◆ **Description of the task**: According to the newsgroup post about XFree86 and shared Xt, whose folks have spent a good deal of their time and effort on XFree86?

◆ **Text section**:
==============================

References: <DERAADT.93Nov14110240@pain.agate> <CGIB9E.7z9@aib.com> <MYCROFT.93Nov14202336@duality.gnu.ai.mit.edu>
Date: Mon, 15 Nov 1993 04:38:04 GMT
Lines: 92

In article <MYCROFT.93Nov14202336@duality.gnu.ai.mit.edu> mycroft@duality.gnu.ai.mit.edu (Charles Hannum) writes:
>
>In article <CGIB9E.7z9@aib.com> dwex@aib.com (David E. Wexelblat)
>writes:
>
>   Because all the discussion on the XFree86 development list makes it
>   pretty clear that libXt-based programs DON'T WORK.
>
>Dave, PLEASE STOP STATING THAT.  IT IS WRONG.  I have personally run X
>applications using a shared Xt, and they work just fine.  Admittedly,
>the current linker is slightly hacked to make this work, but it does
>in fact work.

When the hell did we get on a first-name basis?  You have it working
now?  Fine.  I don't see you contributing anything to XFree86.  The
FreeBSD folks have spent a good deal of their time and effort on
XFree86.  From which YOU benefit.  I don't recall ANY core NetBSD
folks contributing to XFree86.  Yet you use our work, and drag our
name into your ego battle.  Those who live in glass houses...

==============================

◆ **Entries supplied**:
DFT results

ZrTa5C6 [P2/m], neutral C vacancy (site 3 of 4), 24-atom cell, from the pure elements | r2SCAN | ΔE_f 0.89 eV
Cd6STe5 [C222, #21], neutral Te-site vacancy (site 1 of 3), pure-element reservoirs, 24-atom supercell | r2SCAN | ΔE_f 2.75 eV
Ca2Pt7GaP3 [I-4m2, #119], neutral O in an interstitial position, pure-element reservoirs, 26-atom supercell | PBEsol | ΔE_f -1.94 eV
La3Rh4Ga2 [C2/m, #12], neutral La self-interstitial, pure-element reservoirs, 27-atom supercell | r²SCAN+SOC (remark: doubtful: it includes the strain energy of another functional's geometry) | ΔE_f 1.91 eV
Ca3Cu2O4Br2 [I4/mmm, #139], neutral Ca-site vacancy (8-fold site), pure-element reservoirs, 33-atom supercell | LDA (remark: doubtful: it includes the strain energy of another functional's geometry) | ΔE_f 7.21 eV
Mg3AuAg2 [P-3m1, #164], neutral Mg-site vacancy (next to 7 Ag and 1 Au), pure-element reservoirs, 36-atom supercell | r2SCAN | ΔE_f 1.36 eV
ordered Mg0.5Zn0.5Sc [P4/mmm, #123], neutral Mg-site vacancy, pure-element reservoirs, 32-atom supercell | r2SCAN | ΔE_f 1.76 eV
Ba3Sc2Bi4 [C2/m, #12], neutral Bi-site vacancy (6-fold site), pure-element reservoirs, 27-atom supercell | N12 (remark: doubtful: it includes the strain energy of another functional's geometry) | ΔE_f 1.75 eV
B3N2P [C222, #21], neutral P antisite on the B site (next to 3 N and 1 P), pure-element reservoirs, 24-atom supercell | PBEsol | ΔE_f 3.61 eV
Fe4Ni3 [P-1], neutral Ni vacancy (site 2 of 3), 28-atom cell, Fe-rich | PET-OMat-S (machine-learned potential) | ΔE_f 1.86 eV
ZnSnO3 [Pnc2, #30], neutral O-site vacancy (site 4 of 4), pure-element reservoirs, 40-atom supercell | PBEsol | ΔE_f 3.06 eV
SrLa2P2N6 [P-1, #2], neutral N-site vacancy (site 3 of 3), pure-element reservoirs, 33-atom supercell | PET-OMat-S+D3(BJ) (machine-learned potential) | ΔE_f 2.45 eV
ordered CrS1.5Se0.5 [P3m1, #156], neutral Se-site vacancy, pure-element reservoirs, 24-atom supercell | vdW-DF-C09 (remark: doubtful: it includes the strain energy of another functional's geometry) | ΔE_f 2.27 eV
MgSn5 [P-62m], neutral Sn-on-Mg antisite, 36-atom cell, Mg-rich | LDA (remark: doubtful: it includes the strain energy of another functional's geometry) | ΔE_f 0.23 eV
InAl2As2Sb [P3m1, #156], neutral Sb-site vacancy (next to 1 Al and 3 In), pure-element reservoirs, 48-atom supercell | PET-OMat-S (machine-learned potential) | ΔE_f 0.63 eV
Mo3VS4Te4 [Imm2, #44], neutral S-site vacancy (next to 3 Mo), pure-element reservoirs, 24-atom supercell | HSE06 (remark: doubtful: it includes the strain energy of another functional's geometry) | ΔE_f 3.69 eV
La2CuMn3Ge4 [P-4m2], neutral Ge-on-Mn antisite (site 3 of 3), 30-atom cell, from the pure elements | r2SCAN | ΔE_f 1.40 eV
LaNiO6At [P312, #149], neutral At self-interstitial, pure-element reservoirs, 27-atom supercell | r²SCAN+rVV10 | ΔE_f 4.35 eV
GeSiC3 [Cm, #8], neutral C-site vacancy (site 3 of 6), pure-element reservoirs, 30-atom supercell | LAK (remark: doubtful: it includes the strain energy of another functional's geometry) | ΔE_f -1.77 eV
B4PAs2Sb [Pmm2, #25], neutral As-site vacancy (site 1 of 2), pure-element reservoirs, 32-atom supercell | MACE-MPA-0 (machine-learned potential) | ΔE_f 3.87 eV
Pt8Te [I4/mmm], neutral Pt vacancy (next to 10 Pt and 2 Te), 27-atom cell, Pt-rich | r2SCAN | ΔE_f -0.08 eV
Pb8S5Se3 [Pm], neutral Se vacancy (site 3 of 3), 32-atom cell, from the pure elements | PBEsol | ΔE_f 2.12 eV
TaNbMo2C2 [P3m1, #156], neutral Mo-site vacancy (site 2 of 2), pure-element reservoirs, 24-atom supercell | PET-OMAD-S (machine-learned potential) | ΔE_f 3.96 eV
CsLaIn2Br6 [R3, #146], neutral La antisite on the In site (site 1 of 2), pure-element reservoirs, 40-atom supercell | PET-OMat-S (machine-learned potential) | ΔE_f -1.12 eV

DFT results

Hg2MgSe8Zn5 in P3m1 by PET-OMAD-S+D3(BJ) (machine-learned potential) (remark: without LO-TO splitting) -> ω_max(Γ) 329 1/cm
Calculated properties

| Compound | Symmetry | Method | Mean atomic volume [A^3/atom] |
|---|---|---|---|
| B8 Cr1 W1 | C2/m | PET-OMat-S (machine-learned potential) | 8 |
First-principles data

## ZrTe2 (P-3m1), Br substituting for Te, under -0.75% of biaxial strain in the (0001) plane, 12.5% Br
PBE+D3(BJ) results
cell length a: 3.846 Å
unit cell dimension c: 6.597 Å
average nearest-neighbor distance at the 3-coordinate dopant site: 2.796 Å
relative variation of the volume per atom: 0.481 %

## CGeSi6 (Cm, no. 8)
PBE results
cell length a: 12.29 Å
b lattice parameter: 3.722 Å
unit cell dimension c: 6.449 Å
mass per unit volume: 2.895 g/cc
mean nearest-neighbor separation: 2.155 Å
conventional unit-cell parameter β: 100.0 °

==============================

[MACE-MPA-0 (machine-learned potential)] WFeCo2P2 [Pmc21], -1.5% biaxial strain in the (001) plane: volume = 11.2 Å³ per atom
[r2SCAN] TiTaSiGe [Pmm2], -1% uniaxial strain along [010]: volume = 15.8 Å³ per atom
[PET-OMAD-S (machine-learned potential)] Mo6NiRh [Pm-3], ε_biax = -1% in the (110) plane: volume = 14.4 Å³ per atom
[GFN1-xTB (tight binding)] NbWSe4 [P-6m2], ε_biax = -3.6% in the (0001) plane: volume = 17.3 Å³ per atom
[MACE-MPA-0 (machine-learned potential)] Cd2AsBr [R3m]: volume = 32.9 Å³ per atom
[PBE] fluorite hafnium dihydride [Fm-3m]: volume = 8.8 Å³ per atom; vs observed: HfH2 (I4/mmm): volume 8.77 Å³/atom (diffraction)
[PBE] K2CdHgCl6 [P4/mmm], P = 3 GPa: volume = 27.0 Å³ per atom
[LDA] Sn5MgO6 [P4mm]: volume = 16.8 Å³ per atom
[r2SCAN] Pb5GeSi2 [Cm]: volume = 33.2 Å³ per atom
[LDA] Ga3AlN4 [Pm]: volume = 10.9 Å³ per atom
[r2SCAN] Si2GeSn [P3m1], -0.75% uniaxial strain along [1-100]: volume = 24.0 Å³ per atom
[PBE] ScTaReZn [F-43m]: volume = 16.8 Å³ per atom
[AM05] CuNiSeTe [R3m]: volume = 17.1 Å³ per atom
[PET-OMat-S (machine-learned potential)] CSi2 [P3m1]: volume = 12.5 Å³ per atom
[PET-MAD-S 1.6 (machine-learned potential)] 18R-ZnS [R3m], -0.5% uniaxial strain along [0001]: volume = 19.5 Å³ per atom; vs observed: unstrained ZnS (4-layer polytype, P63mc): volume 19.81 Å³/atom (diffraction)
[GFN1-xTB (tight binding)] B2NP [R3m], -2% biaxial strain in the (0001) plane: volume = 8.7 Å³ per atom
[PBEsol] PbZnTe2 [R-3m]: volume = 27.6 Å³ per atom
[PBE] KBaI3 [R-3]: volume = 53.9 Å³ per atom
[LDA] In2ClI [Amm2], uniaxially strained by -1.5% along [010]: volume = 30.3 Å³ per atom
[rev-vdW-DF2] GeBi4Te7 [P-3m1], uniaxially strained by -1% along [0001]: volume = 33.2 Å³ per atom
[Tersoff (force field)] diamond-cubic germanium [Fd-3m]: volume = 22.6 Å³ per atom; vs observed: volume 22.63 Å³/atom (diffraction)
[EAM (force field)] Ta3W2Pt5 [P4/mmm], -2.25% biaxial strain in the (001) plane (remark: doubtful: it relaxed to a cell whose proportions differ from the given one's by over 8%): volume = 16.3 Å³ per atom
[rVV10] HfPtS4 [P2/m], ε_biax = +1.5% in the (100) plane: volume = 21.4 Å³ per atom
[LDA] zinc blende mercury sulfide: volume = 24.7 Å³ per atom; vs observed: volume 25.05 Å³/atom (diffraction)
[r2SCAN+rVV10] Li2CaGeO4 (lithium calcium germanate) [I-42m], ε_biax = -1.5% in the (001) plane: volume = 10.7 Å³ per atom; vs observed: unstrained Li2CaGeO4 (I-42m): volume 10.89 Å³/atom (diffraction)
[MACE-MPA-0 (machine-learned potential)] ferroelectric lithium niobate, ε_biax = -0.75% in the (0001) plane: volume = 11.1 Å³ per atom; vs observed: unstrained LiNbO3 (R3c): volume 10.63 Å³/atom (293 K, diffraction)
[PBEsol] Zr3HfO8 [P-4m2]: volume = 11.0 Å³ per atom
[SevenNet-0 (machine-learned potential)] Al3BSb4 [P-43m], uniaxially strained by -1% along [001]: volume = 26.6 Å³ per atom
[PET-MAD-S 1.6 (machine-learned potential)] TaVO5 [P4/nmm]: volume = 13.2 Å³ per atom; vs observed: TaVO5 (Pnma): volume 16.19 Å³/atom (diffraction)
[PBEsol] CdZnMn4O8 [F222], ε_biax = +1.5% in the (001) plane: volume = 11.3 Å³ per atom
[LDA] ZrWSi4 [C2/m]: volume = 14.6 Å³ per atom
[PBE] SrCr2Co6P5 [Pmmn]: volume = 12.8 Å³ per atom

==============================

◆ **Response**: The FreeBSD folks.